IT’S a cliché, but the real beauty of the Scottish Cup is when the wee teams do well.

The surprise outfit of this season’s competition has been Brora Rangers and with today’s fifth round tie against Kilmarnock looming, the entire village, which has a population of just over 1000, has bought into the Highland League side’s surge to this stage of the competition with every man, woman and child going to be pulling for them this afternoon.

For Brora’s chairman, William Powrie, the support of the community throughout the duration of this cup run has been quite remarkable and he admits that one of the most heartening side-effects of their giant-killing spree, which has included victories over League One sides Stranraer and East Fife, has been the backing the team has had from locals.

“This is a huge game for the club but actually, it’s huge for the area as well,” the 60-year-old said.

“Sutherland is one of the forgotten counties of the whole of the UK – it’s absolutely stunning but economically, it’s quite depressed. So to have a wee village team – and let’s make no bones about it, it is a wee village – reach the fifth round of the Scottish Cup is just marvellous.

“Everybody is getting completely on board with this cup run and is so excited – the shops have been done up and there’s ribbons all around the park and the school and all over the bridge.

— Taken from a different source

We ran DFT-PBEsol on a (110) film of VPt3Zn2 (about 8 Å thick ({110} on the underlying tetragonal axes)) and found that its lattice constant a is 3.911 Å, its lattice constant b is 10.93 Å, its mean distance to the nearest neighbour is 2.598 Å and its height between the outermost atoms is 6.252 Å. We ran DFT (r2SCAN) on orthorhombic Sc2Pd5Al (Pbam) and found that its lattice constant a is 5.591 Å, its lattice constant b is 10.96 Å and its lattice constant c is 4.116 Å. We ran DFT (r2SCAN) on Se substituting for S (4-fold site) in TiVS3 (P21/m) (1 in 18) and found that its lattice constant a is 6.048 Å, its lattice constant b is 3.330 Å, its lattice constant c is 8.565 Å, its mean distance from the doped site to its 4 nearest neighbours is 2.530 Å and its change in volume per atom is 0.701 %. We ran DFT (r2SCAN) on Re substituting for Sn in fluorite-type PtSn2 (Fm-3m) (1 in 16) and found that its lattice constant a is 6.446 Å, its mean distance from the doped site to its 4 nearest neighbours is 2.706 Å and its change in volume per atom is -1.601 %. When Er substituting for Al in In3Ga2AlAs6 (Pm) (1 in 4) is calculated with DFT-PBEsol, the lattice constant a is 7.205 Å, the lattice constant b is 4.190 Å, the lattice constant c is 10.27 Å, the mean distance from the doped site to its 4 nearest neighbours is 2.743 Å and the change in volume per atom is 1.599 %. When the point defect I_Se in monoclinic K2PdSe2 (C2/m) (site fraction 1/14) is calculated with DFT (r2SCAN), the lattice constant a is 8.387 Å, the lattice constant b is 9.715 Å, the lattice constant c is 3.801 Å, the mean distance from the doped site to its 2 nearest neighbours is 2.718 Å and the change in volume per atom is 1.806 %. When orthorhombic UMoB4 (Cmmm) is calculated with DFT-PBEsol, the lattice constant a is 7.281 Å, the lattice constant b is 9.284 Å and the lattice constant c is 3.620 Å. When orthorhombic ordered Ta0.1875Nb0.8125 (Amm2) is calculated with DFT (r2SCAN), the lattice constant a is 6.603 Å, the lattice constant b is 9.339 Å and the lattice constant c is 9.348 Å.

“We have six buses going down from Brora to Kilmarnock – the ladies team have an entire bus to take their supporters down so that’s just fantastic. A lot of those supporters won’t have been to a ground like Rugby Park before so it will be a day out, it will be an occasion and it will be a day that might even motivate them to take the game up themselves – who knows?

“This level of attention isn’t something that I ever anticipated and it’s caught the imagination of so many people, which has been so great.”

This support from the entire community is not accidental though. Brora Rangers may be a small club but they cover all bases when it comes to engaging with every age-group and demographic. The men’s first team may currently be the focal point but there are also under-20 and under-17 sides, as well as a ladies team. And Powrie is, he admits, delighted that the people of the club, who are so committed to the cause, have something to celebrate.

“It’s been great to see the community get right behind us because despite our size, we do try to engage with the entire community,” he said. “We have ladies who travel from Kinlochbervie and Ullapool to train with the team – that’s like travelling the entire breadth of Scotland, over mountains, to be a part of this club. So this isn’t just a football team – it’s teams, plural.”

Dundee-born Powrie is in his second year as chairman of the club, having spent the previous year on the board. With a background in banking, he is well-equipped to deal with the trials and tribulations that being at the helm of any football club entail.

Retirement has seen him open an antiques shop in his hometown of Dingwall but this weekend, his attentions will be focused entirely on the goings-on at Rugby Park.

“All we have to do is score one more goal than them – it’s 11 against 11 after all,” he said.